### Exercise brief
Return every line from the records below in which the word "wide" is found.

Stored data:
| Compound | Gap (eV) |
|---|---|
| MnB2 | 0 |
| BiMn2O5 | 1.2 |
| MnTe | 1.3 |
| Li3SrMnN3 | 1.11 |
| Cu2.05Mn0.98Sn0.99Se4 | 1.21 |
| MnF2 | 9.0 |
| MnSb2Se4 | 0.31 |
| Pr0.5Sr0.5MnO3 | 0.3 |
| Mo | 0 |
| Mo3Ge | 0 |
Values from experiment

| formula | melting point [°C], lab-measured |
|---|---|
| IrSb3 (Im-3, skutterudite, incongruent (peritectic temperature)) | 1141 |
| TaB2 (congruent) | 3037 |
| NaCl(H2O)2 (hydrohalite, incongruent) | 0.1 |
| SiO2 (P213, β-cristobalite) | 1728 |
| Ta | 2950 |
| VC0.88 | 2650 |
| CdGa3PrS7 (tetragonal) | 925 |
| LaAl4 | 1220 |
| TaB | 3090 |
| ZrI4 (under 6.3 atm) | 499 |
| Si2F6 | -18.6 |
| LiF (cubic) | 845 |
| TiO2 | 1842 |
| RbSn2Cl5 | 231 |
| Ag3AuS2 | 755 |
| CdS (maximum melting point) | 1475 |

LiCl (Fm-3m, rock salt, from stiffness constants, along [100]) by measurement -> Poisson's ratio 0.31
KNa3Al4Si4O16 (nepheline, hexagonal, Hill average of single-crystal stiffnesses, 298 K) by measurement -> Poisson's ratio 0.23
Ca0.07Ba0.23Co3.95Ni0.05Sb12 (Im-3, polycrystal, filled skutterudite, 96% dense, ball milled and hot pressed, 298 K) by measurement -> Poisson's ratio 0.22
BN (cubic) by measurement -> Poisson's ratio 0.15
Values from experiment

Q: What unit cell has been measured for Ca(Cr0.5Nb0.5)O3 (perovskite, monoclinic)?
A: a = 3.85 Å, b = 3.85 Å, c = 3.85 Å.

Q: What unit cell has been measured for Ni0.591P0.007Sn0.402 (P63/mmc, Ni3Sn2 HT, InNi2 type, composition from microprobe)?
A: a = 4.058 Å, c = 5.147 Å.

Task: give the experimental result for BaCe(CO3)2F (R3m, huanghoite, natural mineral, Ce about half of the rare earths).
Answer: unit cell a = 5.07 Å, c = 38.408 Å

Task: give the experimental result for NaB(OH)4 (P21/a setting).
Answer: unit cell a = 5.886 Å, b = 10.566 Å, c = 6.146 Å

Experimental results

Nd4S3(Si2O7) (tetragonal) | measured | unit cell a = 11.986 Å, c = 14.064 Å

MnCN2 possesses a band gap of around 3.4 eV. For MnC2(SN)2, E_g = 4.2 eV.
- W2Hf (incongruent (peritectic)): melting point (experimental) 2650 °C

Measured properties

Experiment gives Au (heat of sublimation) a cohesive energy of 87.3 kcal/mol.

Experiments find that Si (heat of atomization at 300 K or melting point, whichever lower) has a cohesive energy of 108 kcal/mol.

Experiments find that Ti (P63/mmc, hcp, heat of sublimation) has a cohesive energy of 113 kcal/mol.

Experiments find that C (graphite, standard atomization enthalpy) has a cohesive energy of 171.3 kcal/mol.

Experiments find that Au (fcc, sublimation heat at 0 K, 0 K) has a cohesive energy of 91 kcal/mol.

Experiments find that W (Im-3m, bcc, latent heat of sublimation) has a cohesive energy of 202 kcal/mol.

Experiments find that Cu (heat of vaporization at 298 K, 298 K) has a cohesive energy of 80.5 kcal/mol.

Experiment gives Tl (heat of atomization at 300 K, 300 K) a cohesive energy of 43 kcal/mol.

Experiments find that Al (heat of sublimation, 0 K) has a cohesive energy of 76 kcal/mol.

Experiments find that Si (298 K) has a cohesive energy of 108 kcal/mol.

Experiment gives Al (enthalpy of formation of gaseous atom at 0 K, 0 K) a cohesive energy of 77.44 kcal/mol.

Experiments find that Y (sublimation enthalpy at 298 K, 298 K) has a cohesive energy of 100 kcal/mol.

Experiments find that Nb (enthalpy of atomisation at 298 K, 298 K) has a cohesive energy of 173 kcal/mol.

Experiment gives Mo (heat of sublimation to free atoms, 298 K) a cohesive energy of 157 kcal/mol.

Experiments find that Mo has a cohesive energy of 151 kcal/mol.

Experiment gives Bi (298 K) a cohesive energy of 48 kcal/mol.

Experiments find that Li (heat of sublimation) has a cohesive energy of 37 kcal/mol.

Experiments find that Nb (298 K) has a cohesive energy of 175.2 kcal/mol.

Experiments find that CaS (experimental atomization energy per formula unit) has a cohesive energy of 224.1 kcal/mol.

Experiment gives Y (heat of sublimation at 298 K, 298 K) a cohesive energy of 99.6 kcal/mol.

Experiment gives Tm a cohesive energy of 55 kcal/mol.

Experiments find that ZnS has a cohesive energy of 145 kcal/mol.

Experiment gives BaO (atomization energy per formula unit) a cohesive energy of 235 kcal/mol.

Experiment gives Nb (heat of sublimation at melting point) a cohesive energy of 170 kcal/mol.

Experiments find that Ti (heat of vaporization to atoms) has a cohesive energy of 112 kcal/mol.

Experiment gives Zn (heat of formation of gaseous atoms) a cohesive energy of 31 kcal/mol.

Experiment gives Ga (enthalpy of atomisation at 298 K, 298.15 K) a cohesive energy of 66.2 kcal/mol.

Experiments find that Li has a cohesive energy of 38.4 kcal/mol.

Experiments find that Pd (heat of atomization, 300 K) has a cohesive energy of 91 kcal/mol.

Experiment gives GaAs (F-43m, zincblende) a cohesive energy of 155 kcal/mol.

Experiments find that Al (heat of vaporization to atoms) has a cohesive energy of 75 kcal/mol.

Experiments find that Mo (latent heat of vaporization) has a cohesive energy of 156 kcal/mol.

La2TeO6 is a wide-gap material with a band gap of about 4.3 eV. LaRhP is a metal, with no band gap. LaBe13 is a metallic conductor, and has no band gap. LaGe is a metallic conductor, and has no band gap.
{"formula": "InBr (298 K)", "source": "measured", "standard entropy [J/(mol K)]": 108.7}
{"formula": "K2Ca(SO4)2(H2O) (syngenite, 298 K)", "source": "measured", "standard entropy [J/(mol K)]": 326}
{"formula": "LiCl(H2O) (tetragonal, 298 K)", "source": "measured", "standard entropy [J/(mol K)]": 103.7}
{"formula": "Np", "source": "measured", "standard entropy [J/(mol K)]": 50.5}
{"formula": "HgO (Pnma, montroydite, 298.15 K)", "source": "measured", "standard entropy [J/(mol K)]": 70.2}
{"formula": "WC (hexagonal, 298 K)", "source": "measured", "standard entropy [J/(mol K)]": 34.7}
{"formula": "Mn2Sb (tetragonal, 298 K)", "source": "measured", "standard entropy [J/(mol K)]": 136.8}
{"formula": "FeOCl (298 K)", "source": "measured", "standard entropy [J/(mol K)]": 80.8}
{"formula": "SiO2 (quartz, 298 K)", "source": "measured", "standard entropy [J/(mol K)]": 41.5}
{"formula": "Tl2O3 (298 K)", "source": "measured", "standard entropy [J/(mol K)]": 137.3}
{"formula": "NaClO2 (298 K)", "source": "measured", "standard entropy [J/(mol K)]": 113}
{"formula": "Be(OH)2 (β, 298 K)", "source": "measured", "standard entropy [J/(mol K)]": 45.5}
{"formula": "Hf (298.15 K)", "source": "measured", "standard entropy [J/(mol K)]": 43.56}
{"formula": "CuCl (298 K)", "source": "measured", "standard entropy [J/(mol K)]": 87.7}
{"formula": "UO3 (298 K)", "source": "measured", "standard entropy [J/(mol K)]": 98.6}
{"formula": "MgWO4 (298 K)", "source": "measured", "standard entropy [J/(mol K)]": 101.12}
{"formula": "Ca2MgSi2O7 (akermanite, 298.15 K)", "source": "measured", "standard entropy [J/(mol K)]": 212.5}
{"formula": "Se (monoclinic, from thermodynamic cycle, 298.15 K)", "source": "measured", "standard entropy [J/(mol K)]": 44.97}
{"formula": "U4O9 (298 K)", "source": "measured", "standard entropy [J/(mol K)]": 336.2}
{"formula": "MgCO3 (R-3c, magnesite, 298.15 K)", "source": "measured", "standard entropy [J/(mol K)]": 65.7}
{"formula": "SrSO4 (Pnma, celestite, 298 K)", "source": "measured", "standard entropy [J/(mol K)]": 118}
{"formula": "BaZrO3", "source": "measured", "standard entropy [J/(mol K)]": 124.7}
{"formula": "CrSi2 (P6222, C40, 298 K)", "source": "measured", "standard entropy [J/(mol K)]": 55.6}
{"formula": "Be3N2 (298 K)", "source": "measured", "standard entropy [J/(mol K)]": 34.1}
{"formula": "KMg3AlSi3O10(OH)2 (phlogopite, disordered, 298.15 K)", "source": "measured", "standard entropy [J/(mol K)]": 334.6}
{"formula": "Sn (white, 298.15 K)", "source": "measured", "standard entropy [J/(mol K)]": 51.55}
{"formula": "B (amorphous, 298 K)", "source": "measured", "standard entropy [J/(mol K)]": 6.548}
{"formula": "Sc2O2S (P63/mmc, hexagonal, 298 K)", "source": "measured", "standard entropy [J/(mol K)]": 90.8}
{"formula": "GaI3 (298 K)", "source": "measured", "standard entropy [J/(mol K)]": 203.8}
{"formula": "Nd2O3 (298.15 K)", "source": "measured", "standard entropy [J/(mol K)]": 158.5}
{"formula": "P (α-white, 298 K)", "source": "measured", "standard entropy [J/(mol K)]": 41.1}
{"formula": "CrN (298 K)", "source": "measured", "standard entropy [J/(mol K)]": 37.4}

Band gap
- Sr₂CeIrO₆: 0.3 eV
- CeCoIn₅: 0 eV
- Ce₃I(SiS₄)₂: 2.92 eV
- CeNi: 0 eV
- KCeSe₄: 1.59 eV
- CeNiAsO: 0 eV
- CeIrGe₃: 0 eV
- Ce₂TeO₂: 2.1 eV
- dicerium trisulfide (Ce₂S₃): 2.0 eV
- cerium sesquicarbide: 0 eV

Experimental results

## Fe(UO2)2(AsO4)2(H2O)8 (at 589 nm, metakahlerite, tetragonal)
Measured results
refractive index: 1.643

## NaAlSi3O8 (at 589 nm, albite, mean of principal indices)
Measured results
refractive index: 1.535

## K3PO4
Measured results
refractive index: 1.5

## Na2Mg(SO4)2(H2O)4 (at 589 nm, blödite, least principal value)
Measured results
refractive index: 1.4826

## InAs (at 488 nm, 298 K)
Measured results
refractive index: 4.2

## SrTiO3 (at 434 nm)
Measured results
refractive index: 2.5737

## Ba2NaNb5O15 (at 633 nm)
Measured results
refractive index: 2.22

## SiO2 (C2/c, at 589 nm, coesite, middle principal value)
Measured results
refractive index: 1.6

## In2O3 (at 589 nm, cubic)
Measured results
refractive index: 2.093

## SiO2 (amorphous, at 1529.52 nm, fused silica, 1101 K)
Measured results
refractive index: 1.4535

## SiO2 (film, at 550 nm)
Measured results
refractive index: 1.47

## CaTiSiO5 (at 589 nm, titanite, least principal value)
Measured results
refractive index: 1.9133

## AgGaS2 (at 633 nm, tetragonal (-42m), along c)
Measured results
refractive index: 2.507

## Al2O3 (at 589 nm, corundum, synthetic, least principal value)
Measured results
refractive index: 1.762

## NaCl (at 3800 nm)
Measured results
refractive index: 1.522

## InAs (F-43m, zincblende)
Measured results
refractive index: 3.4

## Au (at 354.3 nm)
Measured results
refractive index: 1.64

## Na2HPO4(H2O)12 (Cc, at 589 nm, monoclinic, greatest principal value)
Measured results
refractive index: 1.437

## ZnSe (at 12000 nm, Kodak Irtran 4)
Measured results
refractive index: 2.394

## GaSb (F-43m, at 1800 nm, zinc-blende)
Measured results
refractive index: 3.82

## NiSeO4(H2O)6 (at 589 nm, tetragonal, single value)
Measured results
refractive index: 1.5393

## CaF2 (polycrystal, at 10000 nm)
Measured results
refractive index: 1.3002

## Sr2B11O16(OH)5(H2O) (at 589 nm, veatchite, greatest principal value)
Measured results
refractive index: 1.62

## AgI (P63mc, at 589 nm, iodyrite, along c)
Measured results
refractive index: 2.22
Reported measurements

Experiments find that Ag2SO4 (Fddd, 298.15 K) has a heat capacity of 131.4 J/(mol K).
Experiments find that EuNi1.95As2 (I4/mmm, 300 K) has a heat capacity of 123.7 J/(mol K).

Values from experiment

composition & method & heat of fusion [kJ/mol] \\
\hline
Al & experiment & 10.79 \\
K2SO4 & experiment & 34.39 \\
KF & experiment & 29.4 \\
NaCl (enthalpy term of linear free energy of melting) & experiment & 28.16 \\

How wide is the band gap in Ho3GaS6? It's 3.03 eV. How wide is the band gap in Zr0.2Ti0.8S3? It's 1.19 eV. The band gap in TaCuS3 amounts to 1.24 eV. It takes about 3.52 eV to lift an electron across the band gap of Sr2ZnSn2OS6.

Laboratory data

- GaSe: elastic constant C33 (measured) 34 GPa
- Al0.91Sc0.09N (film, c-textured film): elastic constant C33 (measured) 326 GPa
- Al3Ti (tetragonal): elastic constant C33 (measured) 218 GPa
- Bi (R-3m, α-As type): elastic constant C33 (measured) 38 GPa
- U (orthorhombic, 293 K): elastic constant C33 (measured) 268 GPa
- Mg (hexagonal, 298 K): elastic constant C33 (measured) 62 GPa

### Written reply
La2TeO6 is a wide-gap material with a band gap of about 4.3 eV. LaRhP is a metal, with no band gap. LaBe13 is a metallic conductor, and has no band gap. LaGe is a metallic conductor, and has no band gap.
How wide is the band gap in Ho3GaS6? It's 3.03 eV. How wide is the band gap in Zr0.2Ti0.8S3? It's 1.19 eV. The band gap in TaCuS3 amounts to 1.24 eV. It takes about 3.52 eV to lift an electron across the band gap of Sr2ZnSn2OS6.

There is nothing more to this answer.